About one hundred years later German immigrant, George Krementz, had an idea. He took the concept of machines making bullets around the year 1876 and decided to apply it to making cufflinks. This enabled him to mass produce cheaper cufflinks with more variety in design. Teaming up with his cousin, George started his first company. By 1900, he supplied most of the world with the cufflinks he made.
With the onset of the Industrial Revolution, the chains being used in the production of low-cost cufflinks were replaced with rods and other easy-to-close fasteners. As the fashion industry caught onto the idea of the look, they began making formal shirts that specifically required the use of cufflinks.

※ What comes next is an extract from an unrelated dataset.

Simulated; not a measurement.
{"formula": "BaSr2CuF8", "space_group": "P-1", "property": "orbital make-up of the electronic states", "method": {"name": "r²SCAN+U (U = 3 eV on Cu), with Löwdin's projections of the states", "program": "our DFT code", "known_error": "In our tests on eleven compounds of Cr to Ni, VASP's U, which acts on other orbitals than our DFT code's, gave the d states 1 to 9 points more of the valence edge, in one made the lowest empty state another band's, and moved the d states' centre up by up to 0.4 eV and the anion's p down by up to 0.6 in the five where those were compared, while another choice of orbitals often changes a share by 10 to 60% of itself."}, "notes": ["Our DFT code projects the states on free atoms' orbitals, made orthogonal by Löwdin's method, and our own script averages over energy, so counts and shares are approximate.", "A shell's centre is the mean energy of the middle 80% of its filled states, over all its element's atoms, and its marks are the means around their 10% and 90% points. Its count includes its share of the bonds, so a formally empty shell has one too.", "What a shell has below the lowest energy that is counted, as in the 2s bands of N, O and F, is left out, so its count can be short.", "Energies are from the valence-band top, and states are counted down to −12 eV, or −17 for Ba 5p. A shell may have gaps between its marks, so its centre is a mean and needn't be a level. Weight in a distant band can pull a mark far out, and the centre too.", "The U lowers the filled states of the shell that it acts on and raises the empty ones, so these figures depend on its size.", "The shares of the highest filled and the lowest empty state are means over any states that are degenerate with them. Those within 0.3 eV can differ, since a flatter band nearby can outweigh that state.", "The rest of the states lies in shells that aren't named, such as most elements' outer s, or in no orbital, as between the atoms. Most metals' empty p shells aren't projected on, so their neighbours' counts and shares take in part of that weight.", "The empty d shells of Ba and Sr are projected on for the shares, and not for the counts.", "The d shells of Ba and Sr are wide enough to take in part of the neighbours' states, so their weight in the filled states can be too high.", "These states are calculated without spin–orbit coupling, which would split Ba 5p.", "The remaining notes are on the crystal's structure and ground state.", "In our tests on five chlorides and bromides, the gap in r²SCAN with a U was up to 1.5 eV too narrow. We have tested no fluoride, whose gap may be several eV too narrow.", "r²SCAN+U can choose the wrong magnetic order, or give one to a crystal that really has none."], "caution": "The crystal's structure or ground state is in some doubt; see the notes after the results.", "structure": {"cell": {"a": 4.214, "b": 5.772, "c": 8.129, "alpha": 83.69, "beta": 87.86, "gamma": 84.04}, "sites": [["Ba", "1a", 0, 0, 0], ["Sr", "2i", 0.4884, 0.4734, 0.2637], ["Cu", "1b", 0, 0, 0.5], ["F", "2i", 0.039, 0.3264, 0.7544], ["F", "2i", 0.0538, 0.1779, 0.2928], ["F", "2i", 0.3749, 0.7803, 0.4735], ["F", "2i", 0.4811, 0.2674, 0.0141]], "relaxed_in": "r²SCAN+U (U = 3 eV on Cu)", "starting_structure": "a calculated one from the Alexandria database"}, "values": {"filled_shells": {"Ba 5p": {"electrons_per_atom": 5.9, "centre_eV": -8.63, "lower_mark_eV": -8.8, "upper_mark_eV": -6.7}, "Cu 3d": {"electrons_per_atom": 9.1, "centre_eV": -2.31, "lower_mark_eV": -4.4, "upper_mark_eV": -0.6}, "F 2p": {"electrons_per_atom": 5.8, "centre_eV": -1.56, "lower_mark_eV": -3.1, "upper_mark_eV": -0.6}}, "shares_within_0.3_eV_of_the_valence_band_top_percent": {"F 2p": 70, "Cu 3d": 27, "Sr 4d": 1, "the rest": 2}, "shares_within_0.3_eV_of_the_conduction_band_bottom_percent": {"Cu 3d": 76, "F 2p": 20, "Sr 4d": 1, "the rest": 3}, "shares_of_the_highest_filled_state_percent": {"F 2p": 71, "Cu 3d": 26, "Sr 4d": 1, "the rest": 2}, "shares_of_the_lowest_empty_state_percent": {"Cu 3d": 76, "F 2p": 20, "Sr 4d": 1, "Ba 5d": 1, "the rest": 3}, "other_spins_edge_below_the_valence_band_top_eV": 0.22, "other_spins_edge_above_the_conduction_band_bottom_eV": 2.61, "top_and_bottom_have_opposite_spins": true}, "ground_state": {"method": "r²SCAN+U", "program": "our DFT code", "energy_above_hull_meV_per_atom": 76, "magnetic_order": "ferromagnetic", "kind_of_order_is_decided_in_this_method": false}, "notes_on_the_results": {"notes": ["The highest energy at which Ba 5p holds most of the states is −8.42 eV, and the next band begins 3.10 eV above that.", "The remaining notes are on the crystal's structure and ground state.", "The magnetic order is undecided, since the lowest states are too close to rank with confidence.", "The electrons with a U may settle in several states, and this is the lowest that a search found in this cell."]}, "run_times": {"this_property": ["Our DFT code, r²SCAN+U single point with density of states, 2 runs (12 atoms, 90 k-points, 910-point k-mesh for the density of states, spin-polarised): 62 to 87 s each on 16 vCPUs (AMD EPYC).", "Of these, the runs added for the analysis of the shells (methods run: r²SCAN+U) used 17 vCPU-minutes.", "Of these, the runs added for the analysis of the band edges (methods run: r²SCAN+U) used 23 vCPU-minutes.", "A calculation may also rest on runs that weren't added for it."]}}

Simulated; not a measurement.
{"material": "amorphous Ge₁₉Se₈₁", "family": "infrared chalcogenide glasses", "design": {"base": "Se", "second": "Ge", "second_percent": 19, "third": null, "third_percent": 0, "fourth": null, "fourth_percent": 0}, "nominal_atomic_percent": {"Ge": 19.0, "Se": 81.0}, "method": "A learned potential (a NEP) cooled 6 melts of about 100 atoms (starting temperature 1200 K) at 0.7 K/ps, under 0.3 GPa, and another, PET-MAD, annealed them. r²SCAN+rVV10 then relaxed each glass's atoms and volume at 0 K. The melts were cooled under a load, which was chosen to bring six trial glasses near their measured densities. So fast a quench leaves more disorder than a real glass has, and the composition may really crystallise or unmix. VASP then calculated the cells in r²SCAN+rVV10 at one k-point, without spin. A learned potential proposes how the ions follow a strain or a field, and directions in which it slides are pinned. That can leave one cell's modulus a fifth too high. The moduli are Voigt's averages, an upper bound. Neighbours are counted within 0.4 Å of the sum of their covalent radii but not across four-membered rings, and their means are over the atoms. The mean bond length averages each kind of bond's median. The formation energy is from the elements' crystals and molecules, with no correction. The electrons' responses are plain r²SCAN's. The spectrum is of independent electrons on a finer mesh, with the empty bands raised by HSE06's shift. Tauc's line is fitted where α is 100,000 to 400,000 per cm. The index is at 1550 nm, from that spectrum alone. The index leaves out the defects' absorption, below the Tauc gap or under 0.25 eV in r²SCAN. A nearly gapless cell's index can be a fifth from the others'.", "check_against_measurements": {"summary": "Against measurements on chalcogenide films and glasses, this method's mean error, and its root-mean-square error in a change, were: density 3% low and 4% (32 cases, and 1 with no value); Young's modulus 14% low and 20% (32 cases); index 7% high and 11% (18 cases); dielectric constant κ 4% high and 24% (8 cases, and 2 with no value); Tauc gap 22% low and 29% (27 cases). Over amorphous materials of all sorts, they were 1% high and 2% for 50 bond lengths, and 1% high and 13% for 53 coordination numbers. Between like materials the Tauc gap did no better than predicting no change. There were too few cases to judge dielectric constant κ. No formation energy or thermal conductivity was compared.", "properties": {"density": {"bar": "met", "least_change_taken_as_resolved": "10%"}, "Young's modulus": {"bar": "missed, with an error in a change of 20%, against a bar of 13% and 44% for predicting no change", "least_change_taken_as_resolved": "22%"}, "refractive index": {"bar": "missed, with an error in a change of 11%, against a bar of 3.5% and 22% for predicting no change", "least_change_taken_as_resolved": "13%"}, "mean bond length": {"bar": "missed, with an error in a change of 2.7% among films, against a bar of 2% and 22% for predicting no change", "least_change_taken_as_resolved": "4%"}, "mean coordination number": {"bar": "missed, with an error in a change of 13% (15% among films), against a bar of 10% and 69% for predicting no change", "least_change_taken_as_resolved": "17%"}}, "failed": {"Tauc gap, between like materials": "an error in a change of 29%, against a bar of 9% and 24% for predicting no change"}}, "remarks": ["Tauc's line is fitted to the cells' mean r²SCAN spectrum of independent electrons, raised by that much, where α is 100,000 to 400,000 cm⁻¹."], "density_g_per_cm3": {"mean": 4.173, "standard_error": 0.031, "cells": 6}, "youngs_modulus_gpa": {"mean": 12.316, "standard_error": 0.377, "cells": 6}, "refractive_index": {"mean": 2.485, "standard_error": 0.019, "cells": 4}, "static_dielectric_constant": {"mean": 7.709, "standard_error": 0.137, "cells": 4}, "tauc_gap_ev": {"mean": 1.736, "standard_error": 0.068, "cells": 4}, "mean_coordination": {"mean": 2.38, "standard_error": 0.0, "cells": 6}, "mean_bond_length_angstrom": {"mean": 2.375, "standard_error": 0.001, "cells": 6}, "formation_energy_ev_per_atom": {"mean": -0.086, "standard_error": 0.003, "cells": 6}, "neighbours": {"Ge": {"Se": {"number": 4.0, "median_distance_angstrom": 2.385}}, "Se": {"Ge": {"number": 0.938, "median_distance_angstrom": 2.385}, "Se": {"number": 1.062, "median_distance_angstrom": 2.358}}}, "spectrum": {"note": "Near and below the gap it includes the defect states that so fast a quench leaves.", "photon_energy_ev": [0.7, 1.2, 1.7, 2.2, 2.7, 3.2, 3.7, 4.2, 4.7], "epsilon_2": [0.0, 0.0, 0.02, 1.025, 3.312, 5.283, 6.628, 6.245, 5.643]}, "notes_on_the_results": {"remarks": ["HSE06's highest filled and lowest empty levels at Γ, which may be a defect's, lie 2.09, 2.05, 2.09, 1.86 eV apart in the cells. It puts the six levels on each side of the gap 0.65 eV further apart, on average, than r²SCAN does.", "The cells' own indices are 2.514, 2.460, 2.520, 2.443, and those cells' mean density is 4.173 g/cm³."]}, "run_times": ["melt and quench on a learned NEP in LAMMPS, and an anneal on PET-MAD-S 1.6, 6 runs (100 atoms): 662 to 1,177 s each on 4 vCPUs (AMD EPYC, Intel Xeon).", "r²SCAN+rVV10 relaxation in VASP, 6 runs (100 atoms): 343 to 1,573 s each on 16 vCPUs (AMD EPYC, Intel Xeon).", "r²SCAN response to a field in VASP, 4 runs (100 atoms): 1,077 to 2,618 s each on 16 vCPUs (AMD EPYC, Intel Xeon).", "r²SCAN+rVV10 force constants in VASP, 4 runs (100 atoms): 422 to 824 s each on 16 vCPUs (AMD EPYC, Intel Xeon).", "r²SCAN+rVV10 elastic constants in VASP, 6 runs (100 atoms): 700 to 1,347 s each on 16 vCPUs (AMD EPYC, Intel Xeon).", "HSE06 levels in VASP, 4 runs (100 atoms): 149 to 388 s each on 16 vCPUs (AMD EPYC, Intel Xeon).", "r²SCAN optical spectrum in VASP, 4 runs (100 atoms): 370 to 726 s each on 16 vCPUs (AMD EPYC, Intel Xeon)."]}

Around the 20th century, sales in cufflinks decreased due to the fashion industry placing buttons on the cuffs of sleeves. However, large jewelry companies such as Krementz and Cartier did not stop making them and today the demand for cufflinks is again in high demand. With cheaper manufacturing costs, there are many new varieties of cufflinks that are now offered for those interested in purchasing a pair. These include the traditional gold and silver cufflinks as well as those made of: silk, white gold, onyx, and mother-of-pearl. Over time, the cufflink designs began to include more than just different types of metals. Jewelers began to incorporate stones, fabrics, and other precious metals thereby reviving the cufflink fashion.